Homeschool Goes High
Tech
By Mary Pride
This is the most complicated issue of
Practical Home schooling ever. Its contents range from a
detailed analysis of the educational features of online
services to an equally detailed analysis of major curriculum
packages, and from reports on major educational conferences
to a side-by-side look at major home school methods.
So now am I going to shoot myself in the
foot by suggesting that the heart of home schooling has
nothing to do with all these sophisticated tools?
You betcha.
Don't get me wrong -- it's great to be on
the cutting edge of education. Today, while public school
districts that spent huge sums on computer technology years
ago are stuck with obsolete Apple IIs and PCs, home schools
sport up-to-date hardware. While public schools cripple
themselves with incredibly expensive networked software
whose main claim to fame is its fancy recordkeeping, home
schoolers pick up the very latest educational programs. Most
significantly, companies that used to market only to schools
are now producing "home school" versions of their products
-- and in almost every case, the home versions are easier to
use, cheaper, and more efficient than the classroom
versions.
As more of America's educational resources
move online, onto video, and onto disks, it becomes easier
and easier to duplicate, and surpass, a classroom education.
The classroom experience keeps getting fragmented into more
and more meaningless projects ("Let's gather shoeboxes and
spend the next week constructing a Valentine village!") and
politically correct "skills." Meanwhile, home schools are
becoming more efficient and streamlined. Home schoolers are
moving away from "twaddle" and towards highly effective,
easy-to-use educational programs, whereas (dare I say it?)
today's schools seem heading in exactly the opposite
direction.
Home schooling is now clearly more
sophisticated than classroom education.
We have more (and better) resources to
draw upon. We can adapt the latest technology more quickly.

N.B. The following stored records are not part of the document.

Machine-learning estimates for materials that may not exist (not simulated directly)

1. orthorhombic AuCuP (Pnma), neutral copper vacancy (VCu), Cu-rich conditions: ML-r²SCAN formation energy 0.36 eV
2. VP2 (C2/m), neutral P vacancy, P-rich: ML-r²SCAN formation energy 2.18 eV
3. (112) triclinic Sr3Sn3Te2P6S14 surface (P-1), from the bulk band edges: ML-r2SCAN+rVV10 ionization energy 5.60 eV
4. (110) tetragonal SmZrPt6 surface (P4/mmm): ML-r²SCAN work function 4.25 eV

Estimates from a network trained on simulations for known or invented materials:

Calculations on Hf3AuIn3 in C2/m with ML-r²SCAN yield a plasma frequency along the direction where it is lowest of 2.24 eV.
With ML-r²SCAN, we obtain for Ti6RhAs2 in P-62m a plasma frequency along the direction where it is lowest of 1.91 eV.
Calculations on Ir2CoSe12 in I4/mmm with ML-r2SCAN+rVV10 yield a plasma frequency along the direction where it is lowest of 1.04 eV.
Calculations on Sc4BI6 in Pbam with ML-r²SCAN yield a plasma frequency along the direction where it is lowest of 0.45 eV.
With ML-r2SCAN+U, we obtain for Ni3Mn4O12 in Immm a plasma frequency along the direction where it is lowest of 0.68 eV.
Calculations on MgLa3O in P3212 with ML-r²SCAN yield a plasma frequency along the direction where it is lowest of 1.89 eV.
Calculations on LaNi3Si in I4mm with ML-r²SCAN yield a plasma frequency along the direction where it is lowest of 2.91 eV.
With ML-r²SCAN, we obtain for ZnIr2Y2 in C2/c a plasma frequency along the direction where it is lowest of 1.97 eV.
Calculations on ZnCuY in Cmcm with ML-r²SCAN yield a plasma frequency along the direction where it is lowest of 3.73 eV.
Calculations on IrRh2La6 in P21/c with ML-r²SCAN yield a plasma frequency along the direction where it is lowest of 1.72 eV.
With ML-r²SCAN, we obtain for Ga2Zn4Bi in Cmmm a plasma frequency along the direction where it is lowest of 6.14 eV.
Calculations on Cr5Sr2B4 in Fmmm with ML-r²SCAN yield a plasma frequency along the direction where it is lowest of 1.01 eV.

Output of a DFT surrogate for known or invented materials (not first-principles results).

[ML-r2SCAN meta-GGA] Gd2O5Pd in P21/c, neutral palladium vacancy, Pd-rich growth conditions: change in total magnetization = 1.0 Bohr magnetons
[ML-r²SCAN+U] Ca2HfO4 in Pmc21, neutral hafnium vacancy, Hf-rich growth conditions: change in total magnetization = 0.9 Bohr magnetons
[ML-r2SCAN meta-GGA] Hf9In10Rh2Th2 in P-62m, neutral hafnium vacancy, Hf-rich growth conditions: change in total magnetization = 0.0 Bohr magnetons
[ML-r2SCAN meta-GGA] YAgSe2 in P21/c, neutral Se vacancy, Se-rich: change in total magnetization = 0.0 Bohr magnetons
[ML-r2SCAN meta-GGA] BaAg4Sb2 in R-3m, neutral Ag vacancy, Ag-rich: change in total magnetization = 0.0 Bohr magnetons
[ML-r2SCAN meta-GGA] Co2S in P63/mmc, neutral sulfur vacancy, S-rich growth conditions: change in total magnetization = 0.9 Bohr magnetons
[ML-r2SCAN meta-GGA] LaTi2Ga20 in Fd-3m, neutral La vacancy, La-rich: change in total magnetization = 0.0 Bohr magnetons
[ML-r2SCAN meta-GGA] BCoNb in Pnma, neutral boron vacancy, B-rich growth conditions: change in total magnetization = 0.0 Bohr magnetons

TiZrV₂Sn₂ (#160) by ML-r2SCAN meta-GGA → estimated energy gap 0.00 eV
calcium zirconate(110) surface (#14) by ML-r²SCAN+rVV10 → specific surface energy 1.40 J m-2
zinc orthotitanate (#139), neutral missing oxygen atom (v_O), O-rich limit by ML-r2SCAN meta-GGA → formation enthalpy 4.09 eV
Ca (Im-3m), dilute Cu solute by ML-r2SCAN meta-GGA → ΔH_sol (elemental solute reference) 0.72 eV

compound  space group  theory  remark  result
zinc blende-structured BN(110)/Ni(001) interface  -  ML-r²SCAN+rVV10 with HSE06 band edges  -  n-type Schottky barrier 3.1 eV
triclinic CsSnCl3·2H2O  P-1, no. 2  ML-r²SCAN+U  without LO-TO splitting  top zone-centre optical mode 3468 cm⁻¹
LaTh2V3C6  I422  ML-DFT-PBEsol  -  bulk modulus 187 GPa
monoclinic RhTe  P21/c, no. 14  ML-r²SCAN+rVV10  -  predicted electronic band gap 0.0 eV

We are far more committed to finding out what works, as
opposed to what sounds impressive on someone's resume.
That brings me back to my first point.
It's our own kids we are teaching. All the hubbub over the
latest technology and the fanciest educational method means
nothing at all if these shiny new tools do not directly
improve the spiritual, emotional, and academic lives of our
children. That is why we at Practical Home schooling are
working so hard to stay on top of the educational tools of
today and tomorrow. If we do this research, you don't have
to. You will be able to both have your cake (time with your
children) and eat it too (jumping right into programs you
know are wholesome and will interest you).
Spend lots of time with your children.
Don't get caught up in going online for its own sake while
the kids run crazy in the next room. Watch while they play
their educational software, or at least check in
occasionally to observe their triumphs. ("Mom! I got every
question right on this level of WordSmart!")
In the end, most of the new technology is
a crutch designed to fill in the gaps in our own knowledge
and teaching ability. The more we know, the less we need it
for educational purposes. There's a world of information out
there, but most of what mankind needs to know is still
between the leather covers of your grandpa's Bible.
Technology is fun; technology is entertaining; technology is
sociable (love those message boards!); but technology is not
God. If, instead of fretting about providing every
underprivileged child in America with a computer, our august
leaders put some muscle into removing the artificial
barriers the court system has erected between American
children and God, we would all be a lot better off.